The mass of a non-volatile solute of molar mass$40\mathrm{g}/\mathrm{mol}$ that should be dissolved in $114\mathrm{g}$ of octane to lower its vapour pressure by $20\%$ is:

Answer 1

Step 1: The mole fraction of non-volatile solute decreases proportionally to the relative decrease in vapour pressure.

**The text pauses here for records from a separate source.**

Calculations on an O atom (bonded to 1 In, 1 Ga and 2 Zn; 3.04 Å from the defect) at interstitial H (charge -1; as a hydroxyl; nearest metals Ga at 2.3 Å, Zn at 2.6 Å, In at 2.8 Å, In at 2.8 Å and Zn at 2.9 Å) in low-density a-InGaZnO4 (ρ = 5.53 g/cm³) with LAK on r²SCAN geometries (remark: such values missed their lab check; a learned potential made the glass; it may ionize in a larger cell; metals trap two of the electrons, and in HSE06 such forms are almost never as stable as charge +1; includes a lasting rearrangement of the glass) yield a quadrupole coupling C_Q of ¹⁷O of -2.67 MHz.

Computed values

Cu₂LaO₄S₂Sb₂ in I4/mmm, point defect V_Sb⁰, 44-atom supercell, referenced to the pure elements by DFT-r2SCAN (remark: doubtful: it includes the strain energy of another functional's geometry) => ΔEf 2.20 eV
HfO₄Sn in Cmmm, point defect Oᵢ⁰, 48-atom supercell, referenced to the pure elements by DFT-HSE06 (remark: doubtful: it includes the strain energy of another functional's geometry) => ΔEf 2.01 eV
Sr2CaCu2 in P4/mbm, neutral B interstitial, 30-atom cell, from the pure elements by r2SCAN+D3(BJ)-ATM => ΔEf 0.97 eV
ordered Ge₀.₂₅Si₀.₇₅ in Pmm2, point defect V_Si⁰ (next to 2 Ge and 2 Si), Ge-rich limit, 32-atom supercell by PET-OMat-S (machine-learned potential) => ΔEf 3.05 eV
Cd₄S₃Te₃Zn₂ in P1, point defect V_S⁰ (next to 3 Cd and 1 Zn), 24-atom supercell, referenced to the pure elements by DFT-r2SCAN => ΔEf 3.26 eV
Li2BiSbTe4 in P2/m, neutral F interstitial, 32-atom cell, from the pure elements by DFT (LDA) (remark: doubtful: it includes the strain energy of another functional's geometry) => ΔEf -2.73 eV
Co3NiSiGe in Pmn21, neutral Si vacancy, 24-atom cell, from the pure elements by DFT-HSE06 (remark: doubtful: it includes the strain energy of another functional's geometry) => ΔEf 1.79 eV
Ca₄InZn₃ in I4/mmm, point defect V_Zn⁰ (site 2 of 2), 32-atom supercell, referenced to the pure elements by DFT-r2SCAN => ΔEf 0.87 eV
Mg2Si in P4/nmm, neutral Mg-on-Si antisite, 24-atom cell, Mg-rich by DFT-HSE06 (remark: doubtful: it includes the strain energy of another functional's geometry) => ΔEf 1.24 eV
In₅Sr in P6/mmm, point defect Sr_In⁰ (14-fold site), Sr-rich limit, 36-atom supercell by DFT-PBEsol (remark: doubtful) => ΔEf -1.39 eV
BaPdSi₂Sn in I4mm, point defect Pd_Si⁰, 25-atom supercell, referenced to the pure elements by TM (remark: doubtful: it includes the strain energy of another functional's geometry) => ΔEf 0.22 eV
C₃MoSi₂ in P6₃mc, point defect V_C⁰ (next to 3 Mo and 1 Si), 48-atom supercell, referenced to the pure elements by DFT-PBEsol => ΔEf 0.89 eV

At the optB88-vdW level, ScAsO4 in I41/a shows a mean atomic volume of 10.6 Å³ per atom.
According to rev-vdW-DF2, CS2 in Cmce (at 3 GPa) has a mean atomic volume of 20.1 Å³ per atom.
According to MACE-MPA-0 (machine-learned potential), MgSn$_{3}$S$_{2}$Se$_{2}$ in R3m, rhombohedral has a mean atomic volume of 24.8 Å³ per atom.
According to DFT-PBEsol, TiPt$_{2}$Ni intermetallic in P4/mmm, tetragonal has a mean atomic volume of 13.7 Å³ per atom.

First-principles data

Q: What does r²SCAN give for tetragonal Al12Th (space group I4/mmm, #139)?
A: The energy of formation is -0.11 eV/atom.

Q: What does r2SCAN+rVV10 give for the (110) surface of Ba3AlO5 (space group I4/mcm)?
A: The surface energy is 0.89 J/m2.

• Let w g of the non-volatile solute is used. Its molar mass is $40\mathrm{g}{\mathrm{mol}}^{-1}$
• The number of moles of non-volatile solute $=\frac{\mathrm{w}}{40}=0.025\mathrm{w}$
• $114\mathrm{g}$ of octane (molar mass $114\mathrm{g}{\mathrm{mol}}^{-1}$) corresponds to$\frac{114}{114}=1\mathrm{mole}$

Step 2: Applying formulae for mole fraction of non-volatile solute

• The mole fraction of non-volatile solute is =$\frac{1+0.025\mathrm{w}}{0.025\mathrm{w}}$
• The mole fraction of the nonvolatile solute decreases proportionally to the relative decrease in vapor pressure.
• $\frac{\mathrm{P}°-\mathrm{P}}{\mathrm{P}°}={\mathrm{X}}_{\mathrm{B}}$
• $$\begin{gathered} 100(0.025\mathrm{w})=20(1+0.025\mathrm{w}) \\ 2.5\mathrm{w}=20+0.50\mathrm{w} \\ 2\mathrm{w}=20 \\ \mathrm{w}=10\mathrm{g} \end{gathered}$$

The mass of a non-volatile solute of molar mass $40\mathrm{g}{\mathrm{mol}}^{-1}$ that should be dissolved in $114\mathrm{g}$ of octane to lower its vapor pressure by $20\%$ is $10\mathrm{g}$.